There are at least three vaguely Pythonic options for how to deal with this (plus how I actually did), but what interests me in retrospect is the one answer that I didn't even think about. Namely, global variables.
There are all sorts of reasons to avoid global variables in general, but this was a one-off program and if I'm being honest, that's what all of those stock parameters really were. I was making them local variables in the calling function and then passing them in to the classifying function not so much because it was a good idea but because that's what I do in Python. I just don't use global variables very much even when they'd arguably make sense, and when I do use them I feel irritated.
As best I can tell, what does it is the pesky global
keyword. Having
to declare variables global
any time I want to rebind them adds just
enough extra friction to using global variables in practice that I would
rather not bother and instead pass lots of things around as parameters.
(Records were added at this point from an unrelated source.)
Relaxed structures: Si3N4

In Si3N4, one Si atom in 12 (site 1 of 2) was replaced by Al, V or Ga. All runs used one cell of 28 atoms, in which the atoms and the lattice relaxed.

Al substituting for Si (site 1 of 2) in Si3N4 (P31c), 1 in 12, spin-polarized, relaxed in PBE (VASP):
28
Lattice="0.0242 0.0039 5.6677 7.8702 -0.0126 0.0332 3.9242 6.8003 0.0212" pbc="T T T"
N 7.953 4.552 0.81
Al 6.26 3.879 1.125
Si 8.099 6.234 1.146
Si 9.256 3.485 1.159
N 6.698 2.083 1.363
N 10.56 4.652 1.39
N 6.417 6.744 1.361
N 9.06 2.643 2.705
N 8.913 6.496 2.696
Si 7.564 1.716 2.793
N 5.639 4.478 2.761
Si 10.456 5.653 2.815
Si 5.6 6.184 2.824
N 3.943 6.794 2.82
N 3.941 2.271 3.637
Si 4.179 0.573 3.96
Si 2.349 2.927 3.959
Si 5.304 3.323 3.975
N 2.511 0.059 4.173
N 6.602 2.127 4.187
N 10.537 4.63 4.212
N 4.993 0.328 5.507
N 1.749 2.344 5.516
N 5.051 4.139 5.47
Si 1.689 0.59 5.622
Si 6.551 1.132 5.634
Si 3.622 5.061 5.597
N 3.951 6.795 5.608

V substituting for Si (site 1 of 2) in Si3N4 (P31c), 1 in 12, spin-polarized, relaxed in PBE (VASP):
28
Lattice="0.0258 0.0002 5.703 7.8888 -0.0039 0.0356 3.941 6.7656 0.018" pbc="T T T"
N 8.05 4.535 0.791
V 6.32 3.959 1.117
Si 9.331 3.443 1.183
Si 8.153 6.224 1.164
N 6.43 6.623 1.339
N 6.723 2.134 1.376
N 2.721 4.629 1.372
N 9.09 2.622 2.729
N 8.952 6.474 2.715
Si 7.586 1.714 2.831
N 5.621 4.445 2.78
Si 10.503 5.632 2.833
Si 5.599 6.175 2.84
N 3.956 6.764 2.826
N 3.931 2.24 3.649
Si 4.185 0.557 3.996
Si 2.351 2.903 3.995
Si 5.283 3.271 4
N 2.521 0.024 4.198
N 6.615 2.137 4.214
N 10.55 4.615 4.241
N 5.032 4.122 5.482
N 5.008 0.354 5.556
Si 1.678 0.549 5.644
N 1.772 2.302 5.559
Si 3.602 5.064 5.624
N 7.904 0.005 5.661
Si 6.578 1.15 5.662

Ga substituting for Si (site 1 of 2) in Si3N4 (P31c), 1 in 12, spin-polarized, relaxed in PBE (VASP):
28
Lattice="0.0301 0.0131 5.6829 7.8765 -0.0164 0.0413 3.9241 6.8211 0.0362" pbc="T T T"
N 7.995 4.582 0.82
Ga 6.254 3.885 1.135
Si 9.274 3.491 1.182
Si 8.107 6.265 1.172
N 6.725 2.047 1.374
N 10.573 4.668 1.415
N 6.424 6.774 1.389
N 9.071 2.651 2.729
N 8.921 6.523 2.724
Si 7.58 1.715 2.814
N 5.634 4.512 2.815
Si 10.465 5.674 2.841
N 3.946 6.818 2.848
Si 5.606 6.218 2.856
N 3.941 2.279 3.646
Si 4.185 0.582 3.976
Si 2.351 2.943 3.98
Si 5.304 3.325 3.991
N 2.518 0.068 4.194
N 6.607 2.134 4.201
N 10.535 4.647 4.239
N 5.003 0.343 5.524
N 1.758 2.359 5.542
N 5.019 4.149 5.47
Si 1.698 0.601 5.646
Si 6.567 1.133 5.646
Si 3.612 5.094 5.614
N 3.96 6.822 5.631
Relaxed structures: ZrN

Superlattices of ZrN and ScN were built with (110) interfaces. Each has n planes of Zr and then n of Sc, and n was varied. Each stands free: its atoms and lattice relaxed, so the two kinds of layer share one in-plane lattice. The two pure crystals are given unstrained, in the same structure.

ZrScN2 (P4/mmm), 1 + 1 superlattice, relaxed in PBEsol:
{"group": "P4/mmm", "cell": {"a": 3.189, "c": 4.5}, "sites": [["N", "1a", 0, 0, 0], ["N", "1d", 0.5, 0.5, 0.5], ["Sc", "1b", 0, 0, 0.5], ["Zr", "1c", 0.5, 0.5, 0]]}

ZrScN2 (P4/mmm), 1 + 1 superlattice, relaxed in r2SCAN:
{"group": "P4/mmm", "cell": {"a": 3.213, "c": 4.532}, "sites": [["N", "1a", 0, 0, 0], ["N", "1d", 0.5, 0.5, 0.5], ["Sc", "1b", 0, 0, 0.5], ["Zr", "1c", 0.5, 0.5, 0]]}

ZrScN2 (Pmmn), 2 + 2 superlattice, relaxed in r2SCAN:
{"group": "Pmmn", "origin": 2, "cell": {"a": 3.21, "b": 4.541, "c": 6.42}, "sites": [["N", "2a", 0.25, 0.25, 0.1248], ["N", "2a", 0.25, 0.25, 0.6281], ["Sc", "2b", 0.25, 0.75, 0.1222], ["Zr", "2b", 0.25, 0.75, 0.6266]]}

I generally resort to global variables only when passing the same
information as parameters would add arguments to too many layers of
function calls.
(This is the situation where you have four or five layers of function calls and some of the stuff down at the leaves wants to gather some expensive piece of information only once. The nominally logical thing to do is to call the 'gather information' function once at the start of your program and then pass the parameter all the way down to the leaves, but that means you have to pass the information object through all of the intermediate layers, where all it does is clutter up parameter lists. Really, you want to put it in a global variable, especially if you have several different clusters of these functions that want different chunks of information; passing the information they need down as parameters doesn't scale.)
Part of the friction is the annoyance of the extra line in any function
that will rebind the global variable. But another part is just having to
think about it at all, partly because I sort of consider global
to be
a wart (especially because I know what the bytecode is doing behind
the scenes).
(Global's not really a wart, but that's another entry.)
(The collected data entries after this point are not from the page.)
Relaxed structures: In2Ga2BAs5

In In2Ga2BAs5, every As atom was replaced by N or Sb. Each began in the structure of In2Ga2BAs5, and the atoms and the lattice relaxed within its symmetry.

In2Ga2BAs5 (I-4m2), relaxed in WC (SIESTA):
{"group": "I-4m2", "cell": {"a": 3.989, "c": 29.216}, "sites": [["As", "2d", 0, 0.5, 0.75], ["As", "4f", 0, 0.5, 0.1517], ["As", "4f", 0, 0.5, 0.5369], ["B", "2a", 0, 0, 0], ["Ga", "4e", 0, 0, 0.2006], ["In", "4e", 0, 0, 0.4054]]}

In2Ga2BN5 (I-4m2), unstable to distortion according to a learned potential, relaxed in PBEsol (our DFT code):
{"group": "I-4m2", "cell": {"a": 3.133, "c": 23.529}, "sites": [["B", "2a", 0, 0, 0], ["Ga", "4e", 0, 0, 0.2013], ["In", "4e", 0, 0, 0.4069], ["N", "2d", 0, 0.5, 0.75], ["N", "4f", 0, 0.5, 0.1534], ["N", "4f", 0, 0.5, 0.5321]]}

In2Ga2BN5 (I-4m2), unstable to distortion according to a learned potential, relaxed in HSE06 (our DFT code):
{"group": "I-4m2", "cell": {"a": 3.136, "c": 23.462}, "sites": [["B", "2a", 0, 0, 0], ["Ga", "4e", 0, 0, 0.2013], ["In", "4e", 0, 0, 0.4069], ["N", "2d", 0, 0.5, 0.75], ["N", "4f", 0, 0.5, 0.1531], ["N", "4f", 0, 0.5, 0.5326]]}

In2Ga2BN5 (I-4m2), unstable to distortion according to a learned potential, relaxed in WC (SIESTA):
{"group": "I-4m2", "cell": {"a": 3.147, "c": 23.683}, "sites": [["B", "2a", 0, 0, 0], ["Ga", "4e", 0, 0, 0.2014], ["In", "4e", 0, 0, 0.4071], ["N", "2d", 0, 0.5, 0.75], ["N", "4f", 0, 0.5, 0.1533], ["N", "4f", 0, 0.5, 0.532]]}

In2Ga2BSb5 (I-4m2), relaxed in PBEsol (our DFT code):
{"group": "I-4m2", "cell": {"a": 4.273, "c": 31.136}, "sites": [["B", "2a", 0, 0, 0], ["Ga", "4e", 0, 0, 0.2003], ["In", "4e", 0, 0, 0.4055], ["Sb", "2d", 0, 0.5, 0.75], ["Sb", "4f", 0, 0.5, 0.1511], ["Sb", "4f", 0, 0.5, 0.5374]]}

In2Ga2BSb5 (I-4m2), relaxed in HISS (our DFT code):
{"group": "I-4m2", "cell": {"a": 4.263, "c": 31.088}, "sites": [["B", "2a", 0, 0, 0], ["Ga", "4e", 0, 0, 0.2005], ["In", "4e", 0, 0, 0.4049], ["Sb", "2d", 0, 0.5, 0.75], ["Sb", "4f", 0, 0.5, 0.1514], ["Sb", "4f", 0, 0.5, 0.5384]]}

In2Ga2BSb5 (I-4m2), relaxed in HSE06 (our DFT code):
{"group": "I-4m2", "cell": {"a": 4.289, "c": 31.289}, "sites": [["B", "2a", 0, 0, 0], ["Ga", "4e", 0, 0, 0.2004], ["In", "4e", 0, 0, 0.4051], ["Sb", "2d", 0, 0.5, 0.75], ["Sb", "4f", 0, 0.5, 0.1512], ["Sb", "4f", 0, 0.5, 0.5381]]}

In2Ga2BSb5 (I-4m2), relaxed in WC (SIESTA):
{"group": "I-4m2", "cell": {"a": 4.305, "c": 31.338}, "sites": [["B", "2a", 0, 0, 0], ["Ga", "4e", 0, 0, 0.2003], ["In", "4e", 0, 0, 0.4054], ["Sb", "2d", 0, 0.5, 0.75], ["Sb", "4f", 0, 0.5, 0.151], ["Sb", "4f", 0, 0.5, 0.5377]]}

Relaxed structures: PtSb

One point defect at a time was put into PtSb: Pt vacancy; Sb interstitial; H interstitial. The perfect cell has 32 atoms. Its lattice was held, and the atoms relaxed.

A neutral Sb interstitial in PtSb (P63/mmc), 32-atom cell, relaxed in PBE (VASP):
33
Lattice="8.4416 0 0 -4.2208 7.3106 0 0 0 11.0961" pbc="T T T"
Pt -2.009 3.597 0.092
Sb 4.19 2.232 1.185
Sb 0.198 2.322 1.164
Sb -1.948 6.221 1.185
Sb 2.14 6.075 1.419
Pt 4.506 4.709 2.135
Pt -0.076 0.14 2.749
Pt 1.952 3.651 2.749
Pt 4.158 0.036 2.796
Sb -1.805 3.479 2.936
Sb 2.064 1.245 4.106
Sb 6.293 1.012 4.328
Sb 0.159 5.01 4.328
Sb 4.237 4.865 4.677
Pt 0.07 0.03 5.558
Pt 4.081 0.081 5.591
Pt 2.12 3.58 5.558
Pt -2.035 3.612 5.653
Sb 0.054 2.406 6.955
Sb 4.272 2.408 7.021
Sb -2.06 6.062 7.021
Sb 2.122 6.086 7.043
Pt 2.162 3.651 8.306
Pt -4.191 7.268 8.306
Pt 0.065 7.273 8.318
Pt -2.027 3.607 8.407
Sb 2.187 1.174 9.6
Sb 6.449 1.186 9.707
Sb 0.086 4.788 9.707
Sb 4.297 4.83 9.677
Pt 0.237 7.174 11.016
Pt 2.235 3.571 11.058
Pt -4.085 7.245 11.058

A neutral H interstitial in PtSb (P63/mmc), 32-atom cell, relaxed in PBE (VASP):
33
Lattice="8.4416 0 0 -4.2208 7.3106 0 0 0 11.0961" pbc="T T T"
Pt 8.431 0 0.001
Sb -0.052 2.415 1.374
Sb 4.147 2.431 1.363
Sb -2.152 6.075 1.354
Sb 2.08 6.086 1.374
Pt 6.203 3.605 2.745
Pt 4.168 0.008 2.752
Pt 2.013 3.619 2.772
Pt 4.158 7.278 2.774
Sb -0.125 4.87 3.998
Sb 2.081 1.138 4.136
Sb 6.301 1.188 4.164
Sb 4.187 4.826 4.153
Pt 2.205 3.458 5.539
Pt -2.066 3.627 5.528
H 1.372 4.901 5.539
Pt 4.195 7.242 5.55
Pt 0.003 7.274 5.539
Sb 0.03 2.426 6.925
Sb 4.277 2.406 6.941
Sb -2.097 6.087 6.914
Sb 2.148 6.182 7.08
Pt 4.213 0.034 8.325
Pt 0.08 0.07 8.332
Pt -2.079 3.677 8.304
Pt 2.163 3.706 8.306
Sb 6.339 1.23 9.724
Sb 2.124 1.264 9.715
Sb -0.007 4.881 9.704
Sb 4.238 4.892 9.704
Pt 4.201 0.001 11.087
Pt 6.308 3.648 11.077
Pt 2.078 3.679 11.087

Relaxed structures: Hf2Ta2VC5

The amount of N in Hf2Ta2VC5 was varied, by putting it in place of one C atom (site 4 of 5) in cells of 30 and 10 atoms. In each cell the atoms and the lattice relaxed.

Hf2Ta2VC5 (R3m), relaxed in r2SCAN (VASP):
{"group": "R3m", "cell": {"a": 3.171, "c": 38.559}, "sites": [["C", "3a", 0, 0, 0.1034], ["C", "3a", 0, 0, 0.2994], ["C", "3a", 0, 0, 0.5026], ["C", "3a", 0, 0, 0.6992], ["C", "3a", 0, 0, 0.8958], ["Hf", "3a", 0, 0, 0.4011], ["Hf", "3a", 0, 0, 0.5966], ["Ta", "3a", 0, 0, 0.8039], ["Ta", "3a", 0, 0, 0.9993], ["V", "3a", 0, 0, 0.1987]]}

N substituting for C (site 4 of 5) in Hf2Ta2VC5 (R3m), 6.67% N, relaxed in PBEsol (VASP):
30
Lattice="-4.7209 -2.7256 0.0013 4.7211 -2.7259 -0.0007 1.571 0.907 12.762" pbc="T T T"
C 1.573 -4.539 1.234
C -0.004 -1.819 1.234
C 3.151 -1.82 1.234
Hf -0.001 -3.635 2.596
Hf -1.574 -0.909 2.596
Hf 1.574 -0.909 2.574
C -1.574 -2.726 3.967
C 1.572 -2.727 3.964
C 4.719 -2.726 3.963
Ta -3.146 -1.82 5.262
Ta -0.002 -1.818 5.26
Ta 3.145 -1.815 5.261
C 0 -3.635 6.498
C 3.146 -3.634 6.497
C 1.571 -0.91 6.495
V -1.578 -2.729 7.627
V 1.571 -2.722 7.607
V 0.001 -0.004 7.607
C -3.148 -1.819 8.771
C -0.002 -1.818 8.771
C 3.146 -1.817 8.77
Hf 0.002 -3.638 10.072
Hf 3.146 -3.631 10.071
Hf 1.569 -0.911 10.074
N -1.576 -2.727 11.44
C 1.571 -2.727 11.455
C -0.003 -0.001 11.455
Ta 1.545 -4.529 12.743
Ta 0.024 -1.804 12.742
Ta 3.145 -1.85 12.742

N substituting for C (site 4 of 5) in Hf2Ta2VC5 (R3m), 6.67% N, relaxed in r2SCAN (VASP):
30
Lattice="-4.7513 -2.7431 0.0013 4.7514 -2.7433 -0.0007 1.5811 0.9128 12.8378" pbc="T T T"
C 1.583 -4.567 1.243
C -0.004 -1.831 1.242
C 3.171 -1.832 1.242
Hf -0.001 -3.658 2.614
Hf -1.585 -0.915 2.614
Hf 1.583 -0.915 2.582
C -1.584 -2.743 3.985
C 1.582 -2.745 3.982
C 4.749 -2.744 3.981
Ta -3.165 -1.833 5.294
Ta -0.001 -1.83 5.291
Ta 3.165 -1.825 5.293
C 0 -3.659 6.521
C 3.167 -3.657 6.521
C 1.581 -0.916 6.518
V 1.579 -2.734 7.648
V 0.005 -0.008 7.648
V -1.592 -2.748 7.676
C -3.167 -1.832 8.841
C -0.003 -1.831 8.84
C 3.165 -1.827 8.839
Hf 0.004 -3.663 10.128
Hf 3.166 -3.652 10.127
Hf 1.577 -0.919 10.134
N -1.586 -2.745 11.508
C 1.581 -2.745 11.527
C -0.003 -0.001 11.527
Ta 1.544 -4.551 12.823
Ta 3.166 -1.874 12.823
Ta 0.034 -1.809 12.824

N substituting for C (site 4 of 5) in Hf2Ta2VC5 (R3m), 20% N, relaxed in PBEsol (VASP):
10
Lattice="3.1425 0 0 -1.5712 -2.7215 0 0 1.8143 -12.7159" pbc="T T T"
C 0 0 -11.501
Hf 1.571 0.907 -10.151
C 1.571 -0.907 -8.764
Ta 0 0 -7.466
C 0 -1.814 -6.237
V 1.571 -0.907 -5.117
C 0 0 -3.954
Hf 0 -1.814 -2.697
N 1.571 -0.907 -1.327
Ta 0 0 -0.007

N substituting for C (site 4 of 5) in Hf2Ta2VC5 (R3m), 20% N, relaxed in r2SCAN (VASP):
10
Lattice="3.162 0 0 -1.581 -2.7384 0 0 1.8256 -12.796" pbc="T T T"
Ta 1.581 -0.913 -12.79
C 0 0 -11.574
Hf 1.581 0.913 -10.216
C 1.581 -0.913 -8.823
Ta 0 0 -7.514
C 0 -1.826 -6.293
V 1.581 -0.913 -5.153
C 0 0 -3.959
Hf 0 -1.826 -2.721
N 1.581 -0.913 -1.335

Sidebar: the three options that I am thinking of
The three Python options that immediately come to mind are:
- embed the classifying function into its caller as a closure, giving
it direct access to all of what used to be the stock parameters.
This feels like a hack to me, and I don't like the extra level
of indentation.
- make the classifying function a method on a class which otherwise
had all of the stock parameters as instance variables. It's
probably the classical solution but it feels completely artificial
to me.
- make a structure to hold all of the stock parameters, then just pass the structure instead of all of the parameters separately.
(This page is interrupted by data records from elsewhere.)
Relaxed point defects in ScP (Fm-3m)

Each is one defect in a periodic cell, named by the atoms that it adds and removes. Nearby atoms may have rearranged, and its site needn't be the most stable one. Unless it was free, the lattice is the bulk crystal's, which may come from another functional.

One interstitial He atom (HeP27Sc27), relaxed in r2SCAN with the lattice free:
55
Lattice="-8 0 8 0 -8 8 15.9999 15.9999 -15.9999" pbc="T T T"
P 13.345 13.342 -13.327
Sc 10.685 10.667 -10.667
P 13.345 10.676 -10.661
P 10.73 13.291 -10.712
He 9.345 14.676 -9.327
P 8.017 8.004 -7.999
Sc 10.68 8.011 -7.992
P 13.343 8.011 -7.993
Sc 8.005 10.667 -7.987
P 10.68 10.674 -7.993
P 7.96 13.291 -7.942
Sc 5.345 5.342 -5.327
P 8.01 5.341 -5.329
Sc 10.685 5.336 -5.336
P 5.345 8.01 -5.327
Sc 8.005 8.016 -5.336
P 10.68 8.011 -5.329
Sc 5.345 10.676 -5.327
P 8.011 10.676 -5.327
P 2.68 2.678 -2.662
Sc 5.345 2.676 -2.662
P 8.01 2.674 -2.662
Sc 2.681 5.341 -2.663
P 5.343 5.341 -2.662
Sc 7.989 5.32 -2.684
P 2.673 8.004 -2.655
Sc 5.336 8.016 -2.667
P 7.96 8.061 -2.712
Sc -0.011 0.033 0.029
Sc 5.354 0.016 0.013
P 0.01 2.678 0.007
Sc 2.685 2.685 0.013
P 5.345 2.676 0.007
Sc 0.01 5.341 0.008
P 2.673 5.348 0.001
Sc 5.336 5.336 0.013
P 2.73 0.061 0.058
Sc 0.005 -2.664 2.682
P 2.68 -2.659 2.675
Sc -2.655 0.011 2.673
P 0.01 0.011 2.675
Sc 2.685 0.016 2.682
P -2.655 2.676 2.673
Sc 0.011 2.676 2.673
P 2.679 2.676 2.673
Sc 0.005 -5.315 5.333
Sc -2.646 -2.664 5.333
P 0.017 -2.652 5.345
Sc -5.298 0.033 5.316
P -2.653 0.011 5.338
Sc 0.01 0.012 5.337
Sc -2.655 -5.324 8.007
Sc -5.298 -2.68 8.029
P -2.653 -2.659 8.007
Sc -5.32 -5.324 10.673

Relaxed structures: Mn3Co3AsP2

Shear strain was applied to Mn3Co3AsP2 between [1-100] and [11-20]. The strain is the decrease of the right angle between them, in hundredths of a radian. Only the atoms relaxed in the strained cells.

Mn3Co3AsP2 (P-62m), +2.25% shear strain between [1-100] and [11-20], spin-polarized, relaxed in PBE:
{"group": "Pm", "cell": {"a": 5.853, "b": 3.532, "c": 5.911, "beta": 119.03}, "sites": [["As", "1a", 0.0009, 0, 0.0005], ["Co", "1b", 0.0016, 0.5, 0.2661], ["Co", "1b", 0.266, 0.5, 0.0007], ["Co", "1b", 0.7356, 0.5, 0.7347], ["Mn", "1a", 0.4158, 0, 0.4161], ["Mn", "1a", 0.5822, 0, 0.9999], ["Mn", "1a", 0.9996, 0, 0.583], ["P", "1b", 0.3325, 0.5, 0.6655], ["P", "1b", 0.6657, 0.5, 0.3336]]}

Mn3Co3AsP2 (P-62m), +4.5% shear strain between [1-100] and [11-20], spin-polarized, relaxed in PBE:
{"group": "Pm", "cell": {"a": 5.796, "b": 3.532, "c": 5.912, "beta": 118.05}, "sites": [["As", "1a", 0.002, 0, 0.0012], ["Co", "1b", 0.0032, 0.5, 0.2671], ["Co", "1b", 0.2666, 0.5, 0.0011], ["Co", "1b", 0.7365, 0.5, 0.7345], ["Mn", "1a", 0.4149, 0, 0.4155], ["Mn", "1a", 0.5813, 0, 0.9998], ["Mn", "1a", 0.999, 0, 0.5827], ["P", "1b", 0.3317, 0.5, 0.6643], ["P", "1b", 0.6647, 0.5, 0.3338]]}

Mn3Co3AsP2 (P-62m), +6.75% shear strain between [1-100] and [11-20], spin-polarized, relaxed in PBE:
{"group": "Pm", "cell": {"a": 5.739, "b": 3.532, "c": 5.914, "beta": 117.07}, "sites": [["As", "1a", 0.0029, 0, 0.0019], ["Co", "1b", 0.005, 0.5, 0.2684], ["Co", "1b", 0.2672, 0.5, 0.0013], ["Co", "1b", 0.7374, 0.5, 0.7341], ["Mn", "1a", 0.4139, 0, 0.4149], ["Mn", "1a", 0.5805, 0, 0.9999], ["Mn", "1a", 0.9985, 0, 0.5825], ["P", "1b", 0.331, 0.5, 0.6632], ["P", "1b", 0.6635, 0.5, 0.3339]]}

Relaxed surfaces of ZrSe2 (P-3m1)

Miller indices refer to the conventional cell with roughly a = 3.8 Å, c = 6.1 Å. A slab's termination, or an adsorbate's site, needn't be the most stable one. Unless it was free, the lattice is the bulk crystal's, which may come from another functional.

A (0001) slab (6 Se and 3 Zr atoms), relaxed in r2SCAN+rVV10:
9
Lattice="3.7883 0 0 -1.8941 3.2807 0 0 0 30.5038" pbc="T T F"
Se 1.894 1.094 7.498
Zr 0 0 9.063
Se 0 2.187 10.631
Se 1.894 1.094 13.685
Zr 0 0 15.252
Se 0 2.187 16.819
Se 1.894 1.094 19.873
Zr 0 0 21.441
Se 0 2.187 23.006

Relaxed structures from a DFT study of the gas-phase addition OsO4 + NH3 → OsO3(NH2)(OH)

They can include metastable forms and fragments. Learned potentials proposed many of the starting structures.

A free molecule (3 H, 1 N, 4 O and 1 Os atoms, singlet), relaxed in ωB97X-D3(BJ):
9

Since this was a quick hack, I was lazy and did the poor man's structure: I made a tuple with all of the stock parameters and just passed in the tuple (and then unpacked it in the classifying function). This is less aesthetically pleasing than a structure, but also less code, and it is the obvious next step when one's parameter list spirals out of control and most of it is the same from call to call.
(My eventual code had two arguments that varied from call to call and six that were the same, packed into a tuple. I'm sure that this is a code smell, but it was a quick hack.)